Arbitrarily slow, non-quasistatic, isothermal transformations

TL;DR

This study demonstrates that in overdamped colloidal systems, arbitrarily slow isothermal transformations can be non-reversible, with work requirements depending on the transformation protocol, challenging traditional assumptions about reversibility at slow speeds.

Contribution

It reveals that slow, smooth, isothermal transformations in colloidal particles can be non-reversible, and shows how protocol order affects work and reversibility, supported by a new theoretical formula.

Findings

One protocol requires no work at slow speeds.

Another protocol requires finite work regardless of slowness.

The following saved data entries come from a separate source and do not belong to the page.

Relaxed point defects in Ta4GaC3 (P63/mmc)

Each is one defect in a periodic cell, named by the atoms that it adds and removes. Nearby atoms may have rearranged, and its site needn't be the most stable one. Unless it was free, the lattice is the bulk crystal's, which may come from another functional.

One interstitial F atom (C42FGa14Ta56), relaxed in PBEsol with the lattice free:
113
Lattice="6.2462 5.4093 0 1.5615 -8.114 0 0 0 -23.7995" pbc="T T T"
Ta 1.566 -6.314 -22.497
Ta 3.125 -3.616 -22.497
Ta 6.239 -3.616 -22.497
Ta 1.563 -0.898 -22.497
Ta 4.686 -0.907 -22.503
Ta 3.12 1.799 -22.497
Ta 6.255 1.792 -22.497
C 6.247 3.601 -21.25
C 1.574 -4.52 -21.219
C 4.675 -4.521 -21.219
C 3.13 -1.811 -21.237
C 6.246 -1.803 -21.237
C 1.562 0.909 -21.219
C 4.681 0.892 -21.237
Ta 3.124 -5.415 -20.061
Ta 1.559 -2.703 -20.065
Ta 4.694 2.699 -20.065
Ta 6.243 5.396 -20.065
Ta 4.695 -2.707 -20.05
Ta 3.122 -0.015 -20.05
Ta 6.24 0.001 -20.05
F 3.124 -5.415 -17.855
Ga 6.179 -3.736 -17.855
Ga 3.107 -3.122 -17.855
Ga 7.393 -1.167 -17.855
Ga 4.686 -0.907 -17.855
Ga 1.489 -0.786 -17.855
Ga 3.557 1.567 -17.855
Ga 6.389 1.8 -17.855
Ta 4.695 -2.707 -15.66
Ta 3.122 -0.015 -15.66
Ta 6.24 0.001 -15.66
Ta 3.124 -5.415 -15.648
Ta 1.559 -2.703 -15.645
Ta 4.694 2.699 -15.645
Ta 6.243 5.396 -15.645
C 1.574 -4.52 -14.49
C 4.675 -4.521 -14.49
C 3.13 -1.811 -14.472
C 6.246 -1.803 -14.472
C 1.562 0.909 -14.49
C 4.681 0.892 -14.472
C 6.247 3.601 -14.459
Ta 1.566 -6.314 -13.213
Ta 3.125 -3.616 -13.213
Ta 6.239 -3.616 -13.213
Ta 1.563 -0.898 -13.213
Ta 4.686 -0.907 -13.206
Ta 3.12 1.799 -13.213
Ta 6.255 1.792 -13.213
C 3.124 -5.415 -11.88
C 1.563 -2.709 -11.885
C 4.685 -2.712 -11.885
C 3.124 -0.004 -11.885
C 6.249 -0.006 -11.885
C 4.687 2.698 -11.885
C 6.246 5.404 -11.885
Ta 1.562 -4.514 -10.56
Ta 4.686 -4.513 -10.56
Ta 3.124 -1.81 -10.564
Ta 6.248 -1.808 -10.564
Ta 1.563 0.895 -10.56
Ta 4.684 0.896 -10.564
Ta 6.247 3.601 -10.563
C 1.562 -6.318 -9.295
C 3.123 -3.61 -9.295
C 6.248 -3.612 -9.295
C 1.562 -0.908 -9.295
C 4.686 -0.907 -9.296
C 3.126 1.797 -9.295
C 6.247 1.798 -9.295
Ta 3.124 -5.415 -8.119
Ta 1.564 -2.71 -8.118
Ta 4.686 -2.71 -8.117
Ta 3.124 -0.006 -8.117
Ta 6.247 -0.005 -8.117
Ta 4.685 2.697 -8.118
Ta 6.246 5.405 -8.118
Ga 1.563 -4.516 -5.955
Ga 4.683 -4.512 -5.955
Ga 3.125 -1.808 -5.955
Ga 6.246 -1.808 -5.955
Ga 1.565 0.897 -5.955
Ga 4.686 0.895 -5.955
Ga 6.247 3.601 -5.955
Ta 3.124 -5.415 -3.791
Ta 1.564 -2.71 -3.792
Ta 4.686 -2.71 -3.793
Ta 3.124 -0.006 -3.793
Ta 6.247 -0.005 -3.793
Ta 4.685 2.697 -3.792
Ta 6.246 5.405 -3.792
C 1.562 -6.318 -2.615
C 3.123 -3.61 -2.615
C 6.248 -3.612 -2.615
C 1.562 -0.908 -2.615
C 4.686 -0.907 -2.614
C 3.126 1.797 -2.615
C 6.247 1.798 -2.615
Ta 1.562 -4.514 -1.35
Ta 4.686 -4.513 -1.35
Ta 3.124 -1.81 -1.346
Ta 6.248 -1.808 -1.346
Ta 1.563 0.895 -1.35
Ta 4.684 0.896 -1.346
Ta 6.247 3.601 -1.347
C 3.124 -5.415 -0.03
C 1.563 -2.709 -0.025
C 4.685 -2.712 -0.025
C 3.124 -0.004 -0.025
C 6.249 -0.006 -0.025
C 4.687 2.698 -0.025
C 6.246 5.404 -0.025

Relaxed structures from a DFT study of CH3CHC adsorbed on Si/Ti-terminated C54-TiSi2(131) (axes a < b < c)

They can include metastable forms and reference structures, such as a clean host or a free molecule. Learned potentials proposed many of the starting structures, and made any amorphous part.

A slab (C3H4Si48Ti24), relaxed in rev-vdW-DF2 with the first 36 atoms held:
79
Lattice="11.2998 0 0 -0.3276 9.7828 0 0 0 25" pbc="T T F"
Ti 2.534 0.134 6.02
Si -0.004 1.211 6
Si 8.731 2.317 6.04
Ti 6.192 3.394 6.02
Si 3.653 4.472 6
Si 1.088 5.578 6.04
Ti 9.849 6.655 6.02
Si 7.311 7.733 6
Si 4.746 8.839 6.04
Si 6.667 0.95 6.575
Si 4.103 2.057 6.615
Ti 1.564 3.134 6.596
Si 10.325 4.211 6.575
Si 7.76 5.317 6.615
Ti 5.221 6.395 6.596
Si 2.682 7.472 6.575
Si 0.117 8.578 6.615
Ti 8.879 9.656 6.596
Si 4.083 0.167 8.302
Si 1.518 1.274 8.342
Ti 10.279 2.351 8.322
Si 7.74 3.428 8.302
Si 5.175 4.535 8.342
Ti 2.636 5.612 8.322
Si 0.098 6.689 8.302
Si 8.832 7.796 8.342
Ti 6.294 8.873 8.322
Si 8.189 1.013 8.918
Ti 5.651 2.09 8.898
Si 3.112 3.168 8.878
Si 0.547 4.274 8.918
Ti 9.308 5.351 8.898
Si 6.769 6.428 8.878
Si 4.204 7.535 8.918
Ti 1.666 8.612 8.898
Si 10.427 9.69 8.878
Si 0.506 2.389 10.631
Si 4.171 5.641 10.621
Si 7.832 8.903 10.61
Si 5.597 0.261 10.679
Ti 3.044 1.331 10.696
Si 9.254 3.521 10.677
Ti 6.699 4.592 10.678
Si 1.619 6.77 10.673
Ti 10.355 7.849 10.661
Ti 9.714 1.042 11.197
Si 7.22 2.159 11.174
Ti 2.076 4.288 11.225
Si 10.881 5.407 11.175
Ti 5.744 7.562 11.208
Si 3.223 8.662 11.173
Si 0.942 0.004 11.277
Si 4.603 3.256 11.302
Si 8.264 6.524 11.284
Si 0.635 7.814 12.818
Ti 7.181 0.299 12.858
Si 4.68 1.277 12.926
Ti 10.795 3.547 12.886
Si 8.339 4.542 12.904
Si 5.667 5.717 12.943
Si 1.972 2.454 13.005
Ti 3.144 6.879 12.993
Si 9.337 8.999 12.999
Ti 9.868 6.516 13.445
Si 11.208 1.09 13.474
Si 8.748 2.126 13.526
Ti 6.205 3.264 13.451
Si 3.626 4.31 13.488
Si 1.087 5.393 13.52
Si 7.362 7.572 13.494
Si 4.995 8.607 13.475
Ti 2.21 9.713 13.562
C 3.528 8.175 14.549
H 1.003 9.652 15.242
C 3.148 9.095 15.532
H 4.19 0 16.001
C 1.736 9.174 16.004
H 1.278 8.187 16.176
H 1.949 0.038 16.884

A slab (C3H4Si48Ti24), relaxed in rev-vdW-DF2 with the first 36 atoms held:
79
Lattice="11.2998 0 0 -0.3276 9.7828 0 0 0 25" pbc="T T F"
Ti 2.534 0.134 6.02
Si -0.004 1.211 6
Si 8.731 2.317 6.04
Ti 6.192 3.394 6.02
Si 3.653 4.472 6
Si 1.088 5.578 6.04
Ti 9.849 6.655 6.02
Si 7.311 7.733 6
Si 4.746 8.839 6.04
Si 6.667 0.95 6.575
Si 4.103 2.057 6.615
Ti 1.564 3.134 6.596
Si 10.325 4.211 6.575
Si 7.76 5.317 6.615
Ti 5.221 6.395 6.596
Si 2.682 7.472 6.575
Si 0.117 8.578 6.615
Ti 8.879 9.656 6.596
Si 4.083 0.167 8.302
Si 1.518 1.274 8.342
Ti 10.279 2.351 8.322
Si 7.74 3.428 8.302
Si 5.175 4.535 8.342
Ti 2.636 5.612 8.322
Si 0.098 6.689 8.302
Si 8.832 7.796 8.342
Ti 6.294 8.873 8.322
Si 8.189 1.013 8.918
Ti 5.651 2.09 8.898
Si 3.112 3.168 8.878
Si 0.547 4.274 8.918
Ti 9.308 5.351 8.898
Si 6.769 6.428 8.878
Si 4.204 7.535 8.918
Ti 1.666 8.612 8.898
Si 10.427 9.69 8.878
Si 0.518 2.403 10.615
Si 4.164 5.648 10.64
Si 7.833 8.918 10.623
Si 5.607 0.257 10.682
Ti 3.044 1.334 10.683
Si 9.251 3.514 10.668
Ti 6.704 4.582 10.668
Si 1.606 6.778 10.682
Ti 10.362 7.852 10.694
Ti 9.733 1.049 11.214
Si 7.228 2.144 11.186
Si 4.637 3.237 11.211
Si 10.857 5.399 11.155
Ti 5.754 7.566 11.203
Si 3.238 8.671 11.163
Si 0.943 0.019 11.271
Ti 2.076 4.321 11.279
Si 8.253 6.529 11.283
Ti 7.136 0.288 12.894
Si 4.666 1.317 12.943
Ti 10.792 3.535 12.876
Si 8.34 4.549 12.895
Si 5.679 5.704 12.915
Ti 3.151 6.824 12.911
Si 0.683 7.816 12.869
Si 1.977 2.457 12.965
Si 9.286 9.001 12.979
Ti 6.218 3.263 13.436
Ti 9.848 6.533 13.421
Si 4.759 8.662 13.449
Ti 2.227 9.782 13.433
Si 11.262 1.048 13.492
Si 8.748 2.121 13.531
Si 7.288 7.587 13.493
Si 3.678 4.212 13.559
Si 1.015 5.399 13.641
C 2.658 5.435 14.601
C 3.177 6.431 15.415
H 4.232 6.356 15.714
H 1.335 7.498 15.859
C 2.351 7.364 16.261
H 2.826 8.353 16.369
H 2.256 6.95 17.282

A slab (C3H4Si48Ti24), relaxed in rev-vdW-DF2 with the first 36 atoms held:
79
Lattice="11.2998 0 0 -0.3276 9.7828 0 0 0 25" pbc="T T F"
Ti 2.534 0.134 6.02
Si -0.004 1.211 6
Si 8.731 2.317 6.04
Ti 6.192 3.394 6.02
Si 3.653 4.472 6
Si 1.088 5.578 6.04
Ti 9.849 6.655 6.02
Si 7.311 7.733 6
Si 4.746 8.839 6.04
Si 6.667 0.95 6.575
Si 4.103 2.057 6.615
Ti 1.564 3.134 6.596
Si 10.325 4.211 6.575
Si 7.76 5.317 6.615
Ti 5.221 6.395 6.596
Si 2.682 7.472 6.575
Si 0.117 8.578 6.615
Ti 8.879 9.656 6.596
Si 4.083 0.167 8.302
Si 1.518 1.274 8.342
Ti 10.279 2.351 8.322
Si 7.74 3.428 8.302
Si 5.175 4.535 8.342
Ti 2.636 5.612 8.322
Si 0.098 6.689 8.302
Si 8.832 7.796 8.342
Ti 6.294 8.873 8.322
Si 8.189 1.013 8.918
Ti 5.651 2.09 8.898
Si 3.112 3.168 8.878
Si 0.547 4.274 8.918
Ti 9.308 5.351 8.898
Si 6.769 6.428 8.878
Si 4.204 7.535 8.918
Ti 1.666 8.612 8.898
Si 10.427 9.69 8.878
Si 0.505 2.391 10.625
Si 4.177 5.645 10.62
Si 7.83 8.905 10.614
Si 5.602 0.257 10.673
Ti 3.044 1.326 10.687
Si 9.252 3.518 10.681
Ti 6.702 4.585 10.675
Si 1.625 6.77 10.668
Ti 10.354 7.842 10.656
Ti 9.722 1.041 11.218
Si 7.221 2.151 11.183
Ti 2.08 4.29 11.209
Si 10.885 5.402 11.181
Ti 5.739 7.569 11.233
Si 3.227 8.668 11.188
Si 0.933 0.005 11.262
Si 4.602 3.262 11.293
Si 8.262 6.522 11.283
Si 0.643 7.807 12.805
Ti 7.168 0.288 12.876
Si 4.67 1.294 12.918
Ti 10.79 3.536 12.89
Si 8.336 4.541 12.902
Si 5.66 5.711 12.948
Si 1.962 2.458 12.97
Ti 3.142 6.854 12.981
Si 9.318 8.98 12.972
Ti 9.87 6.515 13.448
Si 11.251 1.053 13.489
Si 8.738 2.125 13.537
Ti 6.201 3.265 13.455
Si 3.618 4.291 13.489
Si 1.093 5.37 13.514
Si 7.342 7.561 13.491
Si 4.896 8.667 13.501
Ti 2.212 9.734 13.536
C 3.455 8.13 14.568
C 2.92 8.914 15.591
H 1.16 7.684 15.898
H 3.524 9.712 16.055
C 1.73 8.472 16.414
H 1.05 9.307 16.649
H 2.072 8.055 17.379

A slab (C3H4Si48Ti24), relaxed in rev-vdW-DF2 with the first 36 atoms held:
79
Lattice="11.2998 0 0 -0.3276 9.7828 0 0 0 25" pbc="T T F"
Ti 2.534 0.134 6.02
Si -0.004 1.211 6
Si 8.731 2.317 6.04
Ti 6.192 3.394 6.02
Si 3.653 4.472 6
Si 1.088 5.578 6.04
Ti 9.849 6.655 6.02
Si 7.311 7.733 6
Si 4.746 8.839 6.04
Si 6.667 0.95 6.575
Si 4.103 2.057 6.615
Ti 1.564 3.134 6.596
Si 10.325 4.211 6.575
Si 7.76 5.317 6.615
Ti 5.221 6.395 6.596
Si 2.682 7.472 6.575
Si 0.117 8.578 6.615
Ti 8.879 9.656 6.596
Si 4.083 0.167 8.302
Si 1.518 1.274 8.342
Ti 10.279 2.351 8.322
Si 7.74 3.428 8.302
Si 5.175 4.535 8.342
Ti 2.636 5.612 8.322
Si 0.098 6.689 8.302
Si 8.832 7.796 8.342
Ti 6.294 8.873 8.322
Si 8.189 1.013 8.918
Ti 5.651 2.09 8.898
Si 3.112 3.168 8.878
Si 0.547 4.274 8.918
Ti 9.308 5.351 8.898
Si 6.769 6.428 8.878
Si 4.204 7.535 8.918
Ti 1.666 8.612 8.898
Si 10.427 9.69 8.878
Si 0.504 2.39 10.641
Si 4.177 5.657 10.622
Si 7.834 8.925 10.616
Si 5.593 0.253 10.668
Ti 3.047 1.319 10.667
Si 9.247 3.517 10.685
Ti 6.706 4.591 10.696
Si 1.621 6.779 10.68
Ti 10.359 7.853 10.684
Si 7.199 2.138 11.153
Ti 2.097 4.306 11.203
Si 10.879 5.407 11.165
Ti 5.748 7.571 11.214
Si 3.245 8.665 11.184
Si 0.651 9.759 11.207
Ti 9.722 1.059 11.277
Si 4.595 3.268 11.284
Si 8.259 6.54 11.273
Ti 7.134 0.273 12.874
Si 4.682 1.287 12.897
Si 2.014 2.436 12.905
Ti 10.795 3.562 12.919
Si 8.324 4.559 12.886
Ti 3.151 6.81 12.892
Si 0.679 7.844 12.938
Si 5.625 5.741 12.979
Si 9.293 8.982 12.967
Ti 6.189 3.272 13.421
Si 1.093 5.418 13.436
Ti 9.873 6.522 13.437
Ti 2.235 9.781 13.433
Si 3.626 4.326 13.493
Si 7.28 7.568 13.488
Si 4.765 8.64 13.531
Si 0.022 0.957 13.581
Si 8.65 2.138 13.61
C 10.266 2.174 14.606
C 10.686 3.167 15.473
H 1.413 2.476 15.829
H 9.932 3.882 15.835
C 0.652 3.127 16.284
H 1.096 4.123 16.421
H 0.421 2.726 17.288

A slab (C3H4Si48Ti24), relaxed in rev-vdW-DF2 with the first 36 atoms held:
79
Lattice="11.2998 0 0 -0.3276 9.7828 0 0 0 25" pbc="T T F"
Ti 2.534 0.134 6.02
Si -0.004 1.211 6
Si 8.731 2.317 6.04
Ti 6.192 3.394 6.02
Si 3.653 4.472 6
Si 1.088 5.578 6.04
Ti 9.849 6.655 6.02
Si 7.311 7.733 6
Si 4.746 8.839 6.04
Si 6.667 0.95 6.575
Si 4.103 2.057 6.615
Ti 1.564 3.134 6.596
Si 10.325 4.211 6.575
Si 7.76 5.317 6.615
Ti 5.221 6.395 6.596
Si 2.682 7.472 6.575
Si 0.117 8.578 6.615
Ti 8.879 9.656 6.596
Si 4.083 0.167 8.302
Si 1.518 1.274 8.342
Ti 10.279 2.351 8.322
Si 7.74 3.428 8.302
Si 5.175 4.535 8.342
Ti 2.636 5.612 8.322
Si 0.098 6.689 8.302
Si 8.832 7.796 8.342
Ti 6.294 8.873 8.322
Si 8.189 1.013 8.918
Ti 5.651 2.09 8.898
Si 3.112 3.168 8.878
Si 0.547 4.274 8.918
Ti 9.308 5.351 8.898
Si 6.769 6.428 8.878
Si 4.204 7.535 8.918
Ti 1.666 8.612 8.898
Si 10.427 9.69 8.878
Si 0.508 2.393 10.633
Si 4.185 5.644 10.612
Si 7.827 8.901 10.614
Si 5.602 0.255 10.67
Ti 3.043 1.327 10.697
Si 9.255 3.515 10.68
Ti 6.708 4.579 10.667
Si 1.617 6.774 10.668
Ti 10.355 7.842 10.657
Ti 9.724 1.038 11.214
Si 7.223 2.144 11.181
Ti 2.084 4.297 11.206
Si 10.886 5.403 11.181
Si 3.224 8.671 11.189
Si 0.931 0.001 11.266
Si 4.604 3.273 11.295
Si 8.261 6.519 11.285
Ti 5.731 7.571 11.264
Si 0.648 7.807 12.824
Ti 7.162 0.277 12.88
Si 4.689 1.289 12.884
Ti 10.79 3.54 12.89
Si 8.337 4.535 12.899
Si 5.658 5.683 12.94
Ti 3.162 6.815 12.938
Si 1.957 2.475 12.976
Si 9.314 8.977 12.964
Ti 9.873 6.508 13.449
Si 11.229 1.063 13.499
Si 8.743 2.114 13.533
Ti 6.209 3.252 13.454
Si 3.621 4.277 13.521
Si 1.102 5.37 13.519
Si 7.351 7.546 13.486
Ti 2.218 9.761 13.54
Si 4.86 8.697 13.561
C 3.407 8.097 14.536
H 2.912 1.173 15.189
C 2.611 8.75 15.485
H 1.75 8.215 15.907
C 3.173 0.358 15.972
H 4.231 0.575 16.189
H 2.535 0.623 16.826
Zn -15.2 18.246 9.127
Zn -9.128 18.175 9.064
Te -10.68 4.558 10.598
Te -13.699 7.578 10.626
Te -7.6 7.587 10.645
Te -16.734 10.622 10.629
Te -10.654 10.618 10.635
Te -4.552 10.645 10.635
Te -19.77 13.687 10.64
Te -13.69 13.664 10.636
Te -7.612 13.655 10.631
Te -16.719 16.718 10.646
Te -10.65 16.704 10.637
Te -13.677 19.76 10.653
Zn -9.108 3.133 12.107
Zn -15.211 9.103 12.146
Zn -18.247 12.165 12.145
Zn -9.125 15.181 12.148
Zn -12.169 6.066 12.154
Zn -9.126 9.109 12.162
Zn -3.055 9.124 12.151
Zn -12.173 12.142 12.153
Zn -6.076 12.152 12.162
Zn -15.216 15.18 12.168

Work differences are linked to protocol reversal and relative entropy.

Abstract

For an overdamped colloidal particle diffusing in a fluid in a controllable, virtual potential, we show that arbitrarily slow transformations, produced by smooth deformations of a double-well potential, need not be reversible. The arbitrarily slow transformations do need to be fast compared to the barrier crossing time, but that time can be extremely long. We consider two types of cyclic, isothermal transformations of a double-well potential. Both start and end in the same equilibrium state, and both use the same basic operations---but in different order. By measuring the work for finite cycle times and extrapolating to infinite times, we found that one transformation required no work, while the other required a finite amount of work, no matter how slowly it was carried out. The difference traces back to the observation that when time is reversed, the two protocols have different outcomes, when carried out arbitrarily slowly. A recently derived formula relating work production to the relative entropy of forward and backward path probabilities predicts the observed work average.